» **The problem**: Do these statements agree with the Form 8-K of Oncologix Tech, Inc.? Answer yes or no for each and quote the deciding words exactly: 1. The dismissal of the accounting firm took effect on September 9, 2010. 2. The address given for the principal executive offices is in Las Vegas. 3. Chisholm, Bierwolf, Nilson & Morrill, LLC decided to stand for re-election as auditors.

U.S. SECURITIES AND EXCHANGE COMMISSION
WASHINGTON, D.C. 20549

FORM 8-K

CURRENT REPORT
Pursuant to Section 13 or 15(d) of the
Securities Exchange Act of 1934

Date of Report (Date of earliest event reported):  September 9, 2010

ONCOLOGIX TECH, INC.
(Name of Small Business Issuer as Specified in Its Charter)
 
Nevada                                                                                                                             0-15482                                                                                                                  86-1006416
(State or other jurisdiction of                                                                                         (Commission File Number)                                                                                          (I.R.S. Employer
incorporation or organization)                                                                                                                                                                                                                               Identification No.)
 
P.O. Box 8832
Grand Rapids, MI  49518-8832
(Address of principal executive offices)
 
(616) 977-9933
(Issuer’s telephone number)
 
Check the appropriate box below if the Form 8-K is intended to simultaneously satisfy the filing obligation of the registrant under any of the following provisions:
 
[ ] Written communications pursuant to Rule 425 under the Securities Act (17 CFR 230.425)
 
[ ] Soliciting material pursuant to Rule 14a-12 under the Exchange Act (17 CFR 240.14a-12)
 
[ ] Pre-commencement communications pursuant to Rule 14d-2(b) under the Exchange Act (17 CFR 240.14d-2(b))
 
[ ] Pre-commencement communications pursuant to Rule 13e-4(c) under the Exchange Act (17 CFR 240.13e-4(c))


 



 
 

 



Item 4.01 – Changes in Registrant’s Certifying Accountant
 
a)
 
1)  
On September 9, 2010, the Board of Directors of the Registrant recommended and approved the dismissal of Chisholm, Bierwolf, Nilson & Morrill, LLC. as the Registrant’s independent registered public accounting firm effective September 9, 2010 as a result of Chisholm, Bierwolf, Nilson & Morrill, LLC’s decision to not stand for re-election as the Company’s auditors.

» **Collected data**:
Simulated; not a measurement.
{"series": "Ordered monolayers: R = phenyl; bare W(110); 4.04 molecules per nm²", "what_changes": "the head", "about": "These values are gathered from the members' own records, and the series may have further members that aren't given here. A pair of members is compared in the methods that have both. The methods disagree on it if two put it in opposite orders, each by more than any stated margin, and it's otherwise too close to tell if one is within that margin. Signs are counted likewise. A percentage is null where the mean size is within the margin. Agreement between methods doesn't show that they're right.", "quantities": [{"quantity": "the energy of the equation, per molecule, in eV", "methods_and_checks": ["Plane-wave PAW DFT in VASP 6.6.1, at 0 K with no vibrations. rev-vdW-DF2 relaxed the structures, and r²SCAN+rVV10, optB88-vdW and BEEF-vdW are single points on those. These calculations missed our marks against measured monolayers, as their changes of work function are off by 65 to 83%, mostly too negative, and their energies are unchecked. A second, harder search of 55 random layers found a packing over 0.1 eV lower for 3 of them, by up to 0.3 eV (16%). It moved their changes of work function, which depend strongly on the packing, by about 0.14 eV (12%) on average, and by up to 1.6 eV."], "members": [{"member": "R–COOH → RCOO* + ½ H₂", "rev-vdW-DF2": -2.48, "r²SCAN+rVV10": -2.63, "optB88-vdW": -2.68, "BEEF-vdW": -2.16}, {"member": "R–C≡CH → RCC* + ½ H₂", "rev-vdW-DF2": -4.04, "r²SCAN+rVV10": -4.4, "optB88-vdW": -3.94, "BEEF-vdW": -3.53}, {"member": "R–NH₂ → RNH₂*", "rev-vdW-DF2": -1.37, "r²SCAN+rVV10": -1.54, "optB88-vdW": -1.36, "BEEF-vdW": -0.64}, {"member": "R–PO(OH)₂ → RPO₃* + H₂", "rev-vdW-DF2": -3.76, "r²SCAN+rVV10": -3.96, "optB88-vdW": -4.0, "BEEF-vdW": -3.34}, {"member": "R–PO(OH)₂ → RPO₃H* + ½ H₂", "rev-vdW-DF2": -3.04, "r²SCAN+rVV10": -3.27, "optB88-vdW": -3.25, "BEEF-vdW": -2.51}, {"member": "R–SH → RS* + ½ H₂", "rev-vdW-DF2": -2.69, "r²SCAN+rVV10": -2.9, "optB88-vdW": -2.71, "BEEF-vdW": -2.34}, {"member": "R–SO₃H → RSO₃* + ½ H₂", "rev-vdW-DF2": -2.79, "r²SCAN+rVV10": -3.02, "optB88-vdW": -2.99, "BEEF-vdW": -2.37}], "agreement": {"margin": 0.1, "all methods": {"on_each_member's_sign": {"agree": 7, "disagree": 0}, "on_each_pair's_order": {"agree": 18, "disagree": 0, "too_close_to_tell": 3}}, "r²SCAN+rVV10 against rev-vdW-DF2": {"on_each_member's_sign": {"agree": 7, "disagree": 0}, "on_each_pair's_order": {"agree": 20, "disagree": 0, "too_close_to_tell": 1}, "mean_difference": -0.221, "mean_absolute_difference_as_percent_of_the_mean_size": 7.7, "mean_absolute_difference_in_changes_between_members_as_percent_of_their_mean_size": 7.1}, "optB88-vdW against rev-vdW-DF2": {"on_each_member's_sign": {"agree": 7, "disagree": 0}, "on_each_pair's_order": {"agree": 18, "disagree": 0, "too_close_to_tell": 3}, "mean_difference": -0.109, "mean_absolute_difference_as_percent_of_the_mean_size": 4.9, "mean_absolute_difference_in_changes_between_members_as_percent_of_their_mean_size": 15.0}, "BEEF-vdW against rev-vdW-DF2": {"on_each_member's_sign": {"agree": 7, "disagree": 0}, "on_each_pair's_order": {"agree": 20, "disagree": 0, "too_close_to_tell": 1}, "mean_difference": 0.469, "mean_absolute_difference_as_percent_of_the_mean_size": 16.3, "mean_absolute_difference_in_changes_between_members_as_percent_of_their_mean_size": 15.4}}}, {"quantity": "the change of work function, in eV", "methods_and_checks": ["Plane-wave PAW DFT in VASP 6.6.1, at 0 K with no vibrations. rev-vdW-DF2 relaxed the structures, and r²SCAN+rVV10, optB88-vdW and BEEF-vdW are single points on those. These calculations missed our marks against measured monolayers, as their changes of work function are off by 65 to 83%, mostly too negative, and their energies are unchecked. A second, harder search of 55 random layers found a packing over 0.1 eV lower for 3 of them, by up to 0.3 eV (16%). It moved their changes of work function, which depend strongly on the packing, by about 0.14 eV (12%) on average, and by up to 1.6 eV."], "members": [{"member": "R–COOH → RCOO* + ½ H₂", "rev-vdW-DF2": -2.0, "r²SCAN+rVV10": -2.17, "optB88-vdW": -1.96, "BEEF-vdW": -1.9}, {"member": "R–C≡CH → RCC* + ½ H₂", "rev-vdW-DF2": -1.05, "r²SCAN+rVV10": -1.16, "optB88-vdW": -1.0, "BEEF-vdW": -0.95}, {"member": "R–NH₂ → RNH₂*", "rev-vdW-DF2": -2.13, "r²SCAN+rVV10": -2.29, "optB88-vdW": -2.09, "BEEF-vdW": -2.05}, {"member": "R–PO(OH)₂ → RPO₃* + H₂", "rev-vdW-DF2": -1.82, "r²SCAN+rVV10": -1.89, "optB88-vdW": -1.76, "BEEF-vdW": -1.69}, {"member": "R–PO(OH)₂ → RPO₃H* + ½ H₂", "rev-vdW-DF2": -3.02, "r²SCAN+rVV10": -3.22, "optB88-vdW": -2.97, "BEEF-vdW": -2.92}, {"member": "R–SH → RS* + ½ H₂", "rev-vdW-DF2": -1.92, "r²SCAN+rVV10": -2.05, "optB88-vdW": -1.87, "BEEF-vdW": -1.81}, {"member": "R–SO₃H → RSO₃* + ½ H₂", "rev-vdW-DF2": -3.14, "r²SCAN+rVV10": -3.38, "optB88-vdW": -3.09, "BEEF-vdW": -3.03}], "agreement": {"margin": 0.3, "all methods": {"on_each_member's_sign": {"agree": 7, "disagree": 0}, "on_each_pair's_order": {"agree": 15, "disagree": 0, "too_close_to_tell": 6}}, "r²SCAN+rVV10 against rev-vdW-DF2": {"on_each_member's_sign": {"agree": 7, "disagree": 0}, "on_each_pair's_order": {"agree": 15, "disagree": 0, "too_close_to_tell": 6}, "mean_difference": -0.154, "mean_absolute_difference_as_percent_of_the_mean_size": 7.2, "mean_absolute_difference_in_changes_between_members_as_percent_of_their_mean_size": 8.2}, "optB88-vdW against rev-vdW-DF2": {"on_each_member's_sign": {"agree": 7, "disagree": 0}, "on_each_pair's_order": {"agree": 15, "disagree": 0, "too_close_to_tell": 6}, "mean_difference": 0.0486, "mean_absolute_difference_as_percent_of_the_mean_size": 2.3, "mean_absolute_difference_in_changes_between_members_as_percent_of_their_mean_size": 0.9}, "BEEF-vdW against rev-vdW-DF2": {"on_each_member's_sign": {"agree": 7, "disagree": 0}, "on_each_pair's_order": {"agree": 15, "disagree": 0, "too_close_to_tell": 6}, "mean_difference": 0.104, "mean_absolute_difference_as_percent_of_the_mean_size": 4.8, "mean_absolute_difference_in_changes_between_members_as_percent_of_their_mean_size": 2.0}}}]}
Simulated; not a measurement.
{"material": "amorphous W₄₉Ni₃₀N₂₁", "nominal_atomic_percent": {"N": 21.0, "Ni": 30.0, "W": 49.0}, "how_its_cells_were_made": "The learned potential PET-MAD-S 1.6 cooled 6 melts of about 100 atoms (starting temperature 3300 to 4100 K) at 74 to 90 K/ps, with its pressure corrected to DFT's, to 45% of their starting temperature, and then to 300 K in a few ps. VASP, in r²SCAN at one k-point, without spin, then relaxed each glass's atoms and volume at 0 K. Springs keep nitrogen atoms from pairing while a cell is hot, so a real melt might lose that nitrogen as gas. So fast a quench leaves more disorder than a real glass has, and the composition may really crystallise or unmix.", "cell": "Number 2 of 6. One cell's values scatter about the glass's.", "atoms_in_the_cell": {"N": 22, "Ni": 31, "W": 51}, "structure": {"method": "A learned potential's quench, relaxed in r²SCAN by VASP.", "cubic_cell_side_angstrom": 10.994, "positions_angstrom": {"N": [[2.19, 1.69, 7.22], [2.13, 0.57, 9.55], [9.66, 8.93, 6.38], [4.52, 2.9, 6.43], [4.52, 4.68, 1.74], [7.81, 4.07, 6.95], [9.69, 0.76, 7.51], [9.05, 2.77, 4.96], [6.55, 6.79, 6.68], [6.65, 5.95, 4.1], [10.17, 5.8, 8.93], [2.45, 9.43, 7.89], [7.89, 6.03, 1.01], [1.89, 4.71, 1.9], [0.48, 6.76, 6.68], [8.04, 7.76, 8.84], [5.26, 9.53, 6.1], [3.92, 3.03, 3.74], [5.16, 9.36, 8.82], [1.17, 3.21, 4.73], [8.57, 2.46, 2.28], [1.84, 4.45, 8.14]], "Ni": [[10.46, 2.31, 2.24], [5.25, 8.84, 0.56], [6.3, 0.62, 3.02], [0.72, 9.27, 8.95], [4.69, 6.65, 7.38], [3.6, 7.47, 3.36], [0.61, 8.36, 2.79], [3.54, 6.05, 5.4], [10.67, 6.21, 3.19], [9.59, 0.32, 1.01], [4.16, 0.02, 5.39], [0.07, 4.73, 1.16], [0.72, 1.13, 4.29], [10.04, 8.34, 4.6], [5.11, 0.15, 1.01], [4.14, 1.36, 7.59], [1.03, 0.45, 1.87], [4.7, 7.65, 9.53], [8.42, 6.6, 3.84], [10.24, 10.33, 3.18], [7.54, 3.42, 9.8], [8.34, 10.18, 7.51], [6.93, 3.05, 2.99], [9.66, 2.78, 10.83], [10.01, 6.11, 5.58], [2.13, 5.34, 3.65], [10.34, 2.36, 8.36], [9.05, 5.32, 10.49], [2.46, 8.12, 10.45], [6.49, 0.82, 7.91], [0.91, 2.6, 0.4]], "W": [[1.7, 6.67, 1.44], [6.47, 7.3, 2.39], [8.34, 1.82, 6.52], [10.28, 10.67, 5.9], [7.1, 7.29, 10.62], [5.11, 9.46, 3.0], [1.85, 9.91, 4.22], [5.64, 2.21, 4.91], [10.37, 3.99, 4.23], [0.26, 0.53, 10.18], [1.8, 10.86, 6.72], [2.92, 1.2, 0.43], [7.65, 4.35, 4.93], [6.45, 8.61, 7.63], [7.94, 9.33, 3.69], [3.54, 10.18, 9.65], [8.83, 4.45, 2.03], [2.89, 9.44, 1.58], [4.95, 4.93, 3.67], [8.66, 0.84, 9.49], [0.19, 6.98, 10.21], [1.89, 2.85, 2.73], [5.31, 4.96, 9.46], [0.45, 4.25, 9.66], [7.36, 5.87, 8.15], [1.19, 4.79, 6.14], [4.36, 6.57, 0.84], [2.35, 2.51, 9.11], [9.15, 9.21, 10.0], [5.86, 7.64, 5.08], [6.34, 4.62, 0.78], [5.21, 2.07, 10.0], [4.81, 2.57, 1.89], [7.31, 1.77, 0.78], [3.11, 4.02, 0.4], [3.48, 8.61, 5.91], [9.48, 7.37, 1.31], [0.33, 9.36, 0.59], [2.77, 5.78, 9.52], [3.45, 0.68, 3.12], [9.66, 4.56, 7.5], [7.55, 9.89, 1.23], [6.72, 10.71, 5.52], [8.65, 1.1, 3.81], [6.41, 10.55, 9.95], [6.12, 3.22, 7.56], [1.36, 7.24, 4.9], [3.62, 4.47, 7.22], [2.78, 2.28, 5.42], [2.03, 7.47, 7.73], [9.87, 7.65, 7.85]]}}, "density": {"method": "The volume that VASP's r²SCAN gave after the learned potential's quench.", "known_error": "Against 31 measured amorphous metals it was 3% high on average, and its root-mean-square error in a change was 9%.", "g_per_cm3": 14.4}, "resistivity": {"method": "Calculated by the Kubo–Greenwood formula, in r²SCAN without spin, by our plane-wave PAW DFT code, at 500 eV on a shifted 3×3×3 mesh. The formula's delta function is broadened to a half-width of 0.1 eV at 1/e of its height. The conductivity is averaged over the axes. The structure is VASP's relaxed one, with no thermal motion, so the temperature enters only by the Fermi function. Spin–orbit coupling, localisation beyond the cell, and a real sample's impurities, voids and surfaces are left out.", "known_error": "It narrowly missed our bar on 93 measured amorphous metals with under 40% of Mn, Fe and Co. It was about 10% low on average, and the root-mean-square error of the logarithm was 26% (32% among films), against 53% for one constant. By a split made afterwards, the 71 that are based on transition metals give 21% against 28%, with 83% of clearly different pairs in the right order, where our bar is 85%. All ten that measure over 300 µΩ cm came out at 0.4 to 0.7 of that. Only one of the 93 held nitrogen, and none was a boride or phosphide of an early transition metal.", "at_300_k_microohm_cm": 168.0, "at_other_broadenings_microohm_cm": {"0.05 eV": 175.0, "0.2 eV": 169.0, "0.4 eV": 167.0}, "notes_on_the_results": {"cautions": ["Among the checked alloys that were calculated at 100 to 200 µΩ cm, one constant did as well as this method (22%), so a small difference from another such alloy may not be real."]}}, "density_of_states": {"method": "Our sums over the same levels, in r²SCAN without spin, by our plane-wave PAW DFT code, each broadened by exp(−x²/s²) with s = 0.15 eV, and counting both spins.", "known_error": "It wasn't checked against measurements. A measured Sommerfeld coefficient is larger than the bare one, by the electrons' coupling to vibrations and spins.", "at_the_fermi_level_per_ev_and_atom": 0.62}, "run_times": ["r²SCAN ground state and Kubo–Greenwood sums in our DFT code (104 atoms): 254 s on 16 vCPUs (AMD EPYC)."]}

» **Exercise result**:
1. Yes: "effective September 9, 2010"
2. No: "Grand Rapids, MI"
3. No: "decision to not stand for re-election as the Company’s auditors"